Remembering KPS Gill, a man behind India’s successful counter-insurgency strategies – Indian Defence Research Wing


SOURCE: ANI

In the late 1980s, India appeared to be on the cusp of disintegration, with a multiplicity of insurgencies raging – at a peak in Punjab, in multiple states of the Northeast, a raging Maoist movement across wide swathes of territory from Andhra Pradesh in the South to the Nepal border in Bihar, and an abrupt descent into chaos in Jammu & Kashmir.

In Tamil Nadu, Sri Lankan terrorists of the Liberation Tigers of Tamil Eelam had entrenched themselves, running a flourishing network of organised crime and mobilising local sympathisers to raise an incipient demand for a unified Tamil state spanning the Palk Strait. As we look at the defeated and degraded insurgencies across India today, the nation must recall its debt to the one man who made this possible – KPS Gill, best known as the man who, as Director-General of the Punjab Police, stamped out the Khalistani insurgency from the state. The generation that experienced the terror in Punjab is now aging or has passed.

Later generations have little knowledge or understanding of that age, and intervening decades of motivated myth-making have brought many to believe that the insurgency in Punjab was not particularly severe, was defeated by the ‘people’s will’, or withered away because it lost Pakistani support.

Each of these is a manifest falsehood promoted by those who were defeated, on the one hand, and those who seek to diminish the astonishing victory that was engineered in Punjab under Gill’s command, on the other. As Chief Minister Amarinder Singh recalls, “When he took over Punjab Police reins, it was a force of shattered men, who would shut down police stations after sunset for fear of terrorists.”

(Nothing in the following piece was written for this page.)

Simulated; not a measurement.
{"series": "Ions by the loss of Cl from FeCl2(CO)ₙ, in the gas", "what_changes": "the number of CO ligands, n", "about": "These values are gathered from the members' own records, and the series may have further members that aren't given here. A pair of members is compared in the methods that have both. The methods disagree on it if two put it in opposite orders, each by more than any stated margin, and it's otherwise too close to tell if one is within that margin. Signs are counted likewise. A percentage is null where the mean size is within the margin. Agreement between methods doesn't show that they're right.", "quantities": [{"quantity": "the threshold at 0 K of dissociative attachment, with the electron on what is lost, in eV", "methods_and_checks": ["A threshold is the least energy that an electron has to bring for the parts at rest, with no barrier or resonance calculated, and a negative one means that the step gives out energy. Single points in PySCF, in a triple-zeta basis with diffuse functions (quadruple zeta for CCSD(T)), on ωB97X-D3(BJ) structures, with a shared spin–orbit shift and, unless the value is vertical, zero-point energy. A member may never have been made. Thresholds of attachment aren't checked against measurements."], "members": [{"member": "e⁻ + FeCl2 → FeCl + Cl⁻", "note": "The methods disagree on the spin of FeCl: the quartet is lower in ωB97M-V, by up to 0.14 eV. The relaxed FeCl is taken as the sextet in every method.", "ωB97M-V": 1.22, "PBE0-D3(BJ)": 1.12, "r²SCAN-D4": 1.17, "B2GP-PLYP-D3(BJ)": 1.11, "CCSD(T)": 1.16}, {"member": "e⁻ + FeCl2(CO) → FeCl(CO) + Cl⁻", "note": "In the reference determinant of B2GP-PLYP-D3(BJ), FeCl(CO) is a mixture of spins (⟨S²⟩ is 4.22, against 3.75 for a pure quartet), which makes B2GP-PLYP-D3(BJ) less sure.", "ωB97M-V": 0.15, "PBE0-D3(BJ)": 0.0, "r²SCAN-D4": -0.21, "B2GP-PLYP-D3(BJ)": 0.3, "CCSD(T)": 0.12}, {"member": "e⁻ + FeCl2(CO)2 → FeCl(CO)2 + Cl⁻", "note": "The methods disagree on the spin of FeCl(CO)2: the doublet is lower in r²SCAN-D4 and B2GP-PLYP-D3(BJ), by up to 0.22 eV. The relaxed FeCl(CO)2 is taken as the quartet in every method. In the reference determinant of B2GP-PLYP-D3(BJ), FeCl(CO)2 is a mixture of spins (⟨S²⟩ is 4.12, against 3.75 for a pure quartet), which makes B2GP-PLYP-D3(BJ) less sure.", "ωB97M-V": -0.11, "PBE0-D3(BJ)": -0.24, "r²SCAN-D4": -0.47, "B2GP-PLYP-D3(BJ)": -0.12}, {"member": "e⁻ + FeCl2(CO)3 → FeCl(CO)3 + Cl⁻", "note": "The methods disagree on the spin of FeCl2(CO)3: the triplet is lower in r²SCAN-D4, by up to 0.37 eV. The relaxed FeCl2(CO)3 is taken as the quintet in every method. The methods disagree on the spin of FeCl2(CO)3: the singlet is lower in r²SCAN-D4, by up to 0.57 eV. The relaxed FeCl2(CO)3 is taken as the quintet in every method. Its own record has more doubts.", "ωB97M-V": -0.44, "PBE0-D3(BJ)": -0.8, "r²SCAN-D4": -1.61, "B2GP-PLYP-D3(BJ)": -1.38}, {"member": "e⁻ + FeCl2(CO)4 → FeCl(CO)4 + Cl⁻", "ωB97M-V": -0.83, "PBE0-D3(BJ)": -1.12, "r²SCAN-D4": -1.24, "B2GP-PLYP-D3(BJ)": -1.82}], "agreement": {"margin": 0.05, "all methods": {"on_each_member's_sign": {"agree": 4, "disagree": 1}, "on_each_pair's_order": {"agree": 9, "disagree": 1}}, "PBE0-D3(BJ) against ωB97M-V": {"on_each_member's_sign": {"agree": 4, "disagree": 0, "too_close_to_tell": 1}, "on_each_pair's_order": {"agree": 10, "disagree": 0}, "mean_difference": -0.206, "mean_absolute_difference_as_percent_of_the_mean_size": 37.5, "mean_absolute_difference_in_changes_between_members_as_percent_of_their_mean_size": 14.5}, "r²SCAN-D4 against ωB97M-V": {"on_each_member's_sign": {"agree": 4, "disagree": 1}, "on_each_pair's_order": {"agree": 9, "disagree": 1}, "mean_difference": -0.47, "mean_absolute_difference_as_percent_of_the_mean_size": 85.5, "mean_absolute_difference_in_changes_between_members_as_percent_of_their_mean_size": 48.8}, "B2GP-PLYP-D3(BJ) against ωB97M-V": {"on_each_member's_sign": {"agree": 5, "disagree": 0}, "on_each_pair's_order": {"agree": 10, "disagree": 0}, "mean_difference": -0.38, "mean_absolute_difference_as_percent_of_the_mean_size": 80.0, "mean_absolute_difference_in_changes_between_members_as_percent_of_their_mean_size": 68.4}, "CCSD(T) against ωB97M-V": {"on_each_member's_sign": {"agree": 2, "disagree": 0}, "on_each_pair's_order": {"agree": 1, "disagree": 0}, "mean_difference": -0.045, "mean_absolute_difference_as_percent_of_the_mean_size": 6.6, "mean_absolute_difference_in_changes_between_members_as_percent_of_their_mean_size": 2.8}}}, {"quantity": "the threshold at 0 K of dissociative ionisation, in eV", "methods_and_checks": ["A threshold is the least energy that an electron has to bring for the parts at rest, with no barrier or resonance calculated, and a negative one means that the step gives out energy. Single points in PySCF, in a triple-zeta basis with diffuse functions (quadruple zeta for CCSD(T)), on ωB97X-D3(BJ) structures, with a shared spin–orbit shift and, unless the value is vertical, zero-point energy. A member may never have been made. The check that follows covers only the members that are marked as within it. On 16 measured thresholds of dissociative ionisation (of halomethanes, three hydrides and three carbonyls), ωB97M-V is off by a mean of 0.25 eV (2.1%), which passes the limit of 3% that was set beforehand, as do its trends."], "members": [{"member": "e⁻ + FeCl2 → FeCl⁺ + Cl + 2 e⁻", "ωB97M-V": 12.63, "PBE0-D3(BJ)": 12.61, "r²SCAN-D4": 12.71, "B2GP-PLYP-D3(BJ)": 12.6, "CCSD(T)": 12.69}, {"member": "e⁻ + FeCl2(CO) → FeCl(CO)⁺ + Cl + 2 e⁻", "ωB97M-V": 11.75, "PBE0-D3(BJ)": 11.73, "r²SCAN-D4": 11.94, "B2GP-PLYP-D3(BJ)": 11.66, "CCSD(T)": 11.74}, {"member": "e⁻ + FeCl2(CO)2 → FeCl(CO)2⁺ + Cl + 2 e⁻", "ωB97M-V": 11.17, "PBE0-D3(BJ)": 11.15, "r²SCAN-D4": 11.36, "B2GP-PLYP-D3(BJ)": 11.08}, {"member": "e⁻ + FeCl2(CO)3 → FeCl(CO)3⁺ + Cl + 2 e⁻", "note": "The methods disagree on the spin of FeCl2(CO)3: the triplet is lower in r²SCAN-D4, by up to 0.37 eV. The relaxed FeCl2(CO)3 is taken as the quintet in every method. The methods disagree on the spin of FeCl2(CO)3: the singlet is lower in r²SCAN-D4, by up to 0.57 eV. The relaxed FeCl2(CO)3 is taken as the quintet in every method.", "ωB97M-V": 10.54, "PBE0-D3(BJ)": 10.45, "r²SCAN-D4": 10.5, "B2GP-PLYP-D3(BJ)": 10.42}, {"member": "e⁻ + FeCl2(CO)4 → FeCl(CO)4⁺ + Cl + 2 e⁻", "note": "The quintet of FeCl(CO)4⁺ lies too close to its singlet to be sure of its spin.", "ωB97M-V": 10.68, "PBE0-D3(BJ)": 10.63, "r²SCAN-D4": 10.73, "B2GP-PLYP-D3(BJ)": 10.63}], "agreement": {"margin": 0.05, "all methods": {"on_each_member's_sign": {"agree": 5, "disagree": 0}, "on_each_pair's_order": {"agree": 10, "disagree": 0}}, "PBE0-D3(BJ) against ωB97M-V": {"on_each_member's_sign": {"agree": 5, "disagree": 0}, "on_each_pair's_order": {"agree": 10, "disagree": 0}, "mean_difference": -0.04, "mean_absolute_difference_as_percent_of_the_mean_size": 0.4, "mean_absolute_difference_in_changes_between_members_as_percent_of_their_mean_size": 3.2}, "r²SCAN-D4 against ωB97M-V": {"on_each_member's_sign": {"agree": 5, "disagree": 0}, "on_each_pair's_order": {"agree": 10, "disagree": 0}, "mean_difference": 0.094, "mean_absolute_difference_as_percent_of_the_mean_size": 1.0, "mean_absolute_difference_in_changes_between_members_as_percent_of_their_mean_size": 11.4}, "B2GP-PLYP-D3(BJ) against ωB97M-V": {"on_each_member's_sign": {"agree": 5, "disagree": 0}, "on_each_pair's_order": {"agree": 10, "disagree": 0}, "mean_difference": -0.076, "mean_absolute_difference_as_percent_of_the_mean_size": 0.7, "mean_absolute_difference_in_changes_between_members_as_percent_of_their_mean_size": 4.2}, "CCSD(T) against ωB97M-V": {"on_each_member's_sign": {"agree": 2, "disagree": 0}, "on_each_pair's_order": {"agree": 1, "disagree": 0}, "mean_difference": 0.025, "mean_absolute_difference_as_percent_of_the_mean_size": 0.3, "mean_absolute_difference_in_changes_between_members_as_percent_of_their_mean_size": 8.0}}}, {"quantity": "the threshold at 0 K of dissociative attachment, with the electron on what remains, in eV", "methods_and_checks": ["A threshold is the least energy that an electron has to bring for the parts at rest, with no barrier or resonance calculated, and a negative one means that the step gives out energy. Single points in PySCF, in a triple-zeta basis with diffuse functions (quadruple zeta for CCSD(T)), on ωB97X-D3(BJ) structures, with a shared spin–orbit shift and, unless the value is vertical, zero-point energy. A member may never have been made. Thresholds of attachment aren't checked against measurements."], "members": [{"member": "e⁻ + FeCl2 → FeCl⁻ + Cl", "ωB97M-V": 3.05, "PBE0-D3(BJ)": 3.12, "r²SCAN-D4": 3.07, "B2GP-PLYP-D3(BJ)": 3.12, "CCSD(T)": 3.05}, {"member": "e⁻ + FeCl2(CO) → FeCl(CO)⁻ + Cl", "note": "In ωB97M-V, FeCl(CO)⁻ is a mixture of spins (⟨S²⟩ is 2.46, against 2.00 for a pure triplet), and no energy is corrected for that.", "ωB97M-V": 2.32, "PBE0-D3(BJ)": 2.16, "r²SCAN-D4": 1.9, "B2GP-PLYP-D3(BJ)": 2.31, "CCSD(T)": 1.98}, {"member": "e⁻ + FeCl2(CO)2 → FeCl(CO)2⁻ + Cl", "note": "In ωB97M-V, FeCl(CO)2⁻ is a mixture of spins (⟨S²⟩ is 2.47, against 2.00 for a pure triplet), and no energy is corrected for that.", "ωB97M-V": 1.66, "PBE0-D3(BJ)": 1.23, "r²SCAN-D4": 0.57, "B2GP-PLYP-D3(BJ)": 1.47}, {"member": "e⁻ + FeCl2(CO)3 → FeCl(CO)3⁻ + Cl", "note": "The methods disagree on the spin of FeCl2(CO)3: the triplet is lower in r²SCAN-D4, by up to 0.37 eV. The relaxed FeCl2(CO)3 is taken as the quintet in every method. The methods disagree on the spin of FeCl2(CO)3: the singlet is lower in r²SCAN-D4, by up to 0.57 eV. The relaxed FeCl2(CO)3 is taken as the quintet in every method. Its own record has more doubts.", "ωB97M-V": 0.65, "PBE0-D3(BJ)": -0.03, "r²SCAN-D4": -1.05, "B2GP-PLYP-D3(BJ)": 0.14}, {"member": "e⁻ + FeCl2(CO)4 → FeCl(CO)4⁻ + Cl", "note": "ωB97M-V lies 0.57 eV outside the other functionals' range for this value, so the main value is unsure. In smaller compounds of transition metals where it did so, CCSD(T) usually lay towards the others. The double hybrid lies 1.63 eV outside the other functionals' range for this value. Either side may be wrong, as where one determinant describes a species badly.", "ωB97M-V": 0.49, "PBE0-D3(BJ)": -0.08, "r²SCAN-D4": -0.51, "B2GP-PLYP-D3(BJ)": -2.14}], "agreement": {"margin": 0.05, "all methods": {"on_each_member's_sign": {"agree": 3, "disagree": 2}, "on_each_pair's_order": {"agree": 9, "disagree": 1}}, "PBE0-D3(BJ) against ωB97M-V": {"on_each_member's_sign": {"agree": 3, "disagree": 1, "too_close_to_tell": 1}, "on_each_pair's_order": {"agree": 9, "disagree": 0, "too_close_to_tell": 1}, "mean_difference": -0.354, "mean_absolute_difference_as_percent_of_the_mean_size": 23.4, "mean_absolute_difference_in_changes_between_members_as_percent_of_their_mean_size": 28.1}, "r²SCAN-D4 against ωB97M-V": {"on_each_member's_sign": {"agree": 3, "disagree": 2}, "on_each_pair's_order": {"agree": 9, "disagree": 1}, "mean_difference": -0.838, "mean_absolute_difference_as_percent_of_the_mean_size": 51.8, "mean_absolute_difference_in_changes_between_members_as_percent_of_their_mean_size": 60.5}, "B2GP-PLYP-D3(BJ) against ωB97M-V": {"on_each_member's_sign": {"agree": 4, "disagree": 1}, "on_each_pair's_order": {"agree": 10, "disagree": 0}, "mean_difference": -0.654, "mean_absolute_difference_as_percent_of_the_mean_size": 41.7, "mean_absolute_difference_in_changes_between_members_as_percent_of_their_mean_size": 86.9}, "CCSD(T) against ωB97M-V": {"on_each_member's_sign": {"agree": 2, "disagree": 0}, "on_each_pair's_order": {"agree": 1, "disagree": 0}, "mean_difference": -0.17, "mean_absolute_difference_as_percent_of_the_mean_size": 6.3, "mean_absolute_difference_in_changes_between_members_as_percent_of_their_mean_size": 46.6}}}]}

Gill took that ‘shattered police force’ and inspired the Police leadership and forced to construct a counter-insurgency victory unparalleled in history. The defeat of Khalistani terrorism not only restored peace in Punjab, it halted the separatist and anti-state momentum across the country.

For had Punjab succumbed, every fissiparous movement in existence – and others that would certainly then have emerged – would have grown infinitely in strength, even as a weakening Centre would progressively fall apart. Gill not only saved Punjab for India, he saved India from disintegration.

Gill’s monumental achievements in Punjab have eclipsed his extraordinary contributions as a Police officer in Assam. During the Indo-China war of 1962, as a large Chinese force advanced across the North-East Frontier Agency (NEFA), and Prime Minister Jawaharlal Nehru virtually admitted defeat to announce over All India Radio, “My heart goes out to the People of Assam,” panic set in across the State, Police leaders and administrators abandoned their posts and fled the Northeast with their families. But Gill, as Superintendent of Police at Tezpur, an area which was thought to be under imminent threat of being overrun by the Chinese, stood firm, refusing even to evacuate his wife and two young children.

He raised an irregular force, training, and arming citizen volunteers to mount a resistance against what was then thought to be the looming Chinese occupation. That did not come to pass, but the people of the Northeast (at that time, NEFA and Assam) remember this lone act of courage at a time of enveloping cravenness.

In Assam, again, he is remembered for his unique and firm actions against nearly unchecked waves of illegal migration from then – East Pakistan (now Bangladesh).

And when the Assam agitation against these “outsiders” exploded, bringing with it the United Liberation Front of Asom (ULFA) insurgency, it was Gill who fought at the extensive frontlines of another war within India’s borders that had pushed one of its states to the very edge of collapse.

And in 2002, after a full two months of murderous rioting and a collapse of Policing across the State, when Gill was sent to Gujarat to restore order to the situation, he brought mass violence to an end within a week and an end even to occasional incidents within a month.

Gill’s ‘Punjab model’ of counter-insurgency influenced Police leadership in other theatres of strife, contributing directly to the defeat of the ethnic militancy in Tripura and of the Maoists in Andhra Pradesh.

Little of this is remembered today. Even less is known of Gill’s prolific intellectual contribution and his efforts to establish rigour in counter-terrorism and security studies in India. After his retirement he wrote eloquently on issues relating to terrorism, insurgency, policing, and politics, often changing the most fundamental contours of the prevailing discourse.

“A nation that does not honour its heroes,” it has been said, “will not long endure”. On this, his third death anniversary, India salutes KPS Gill.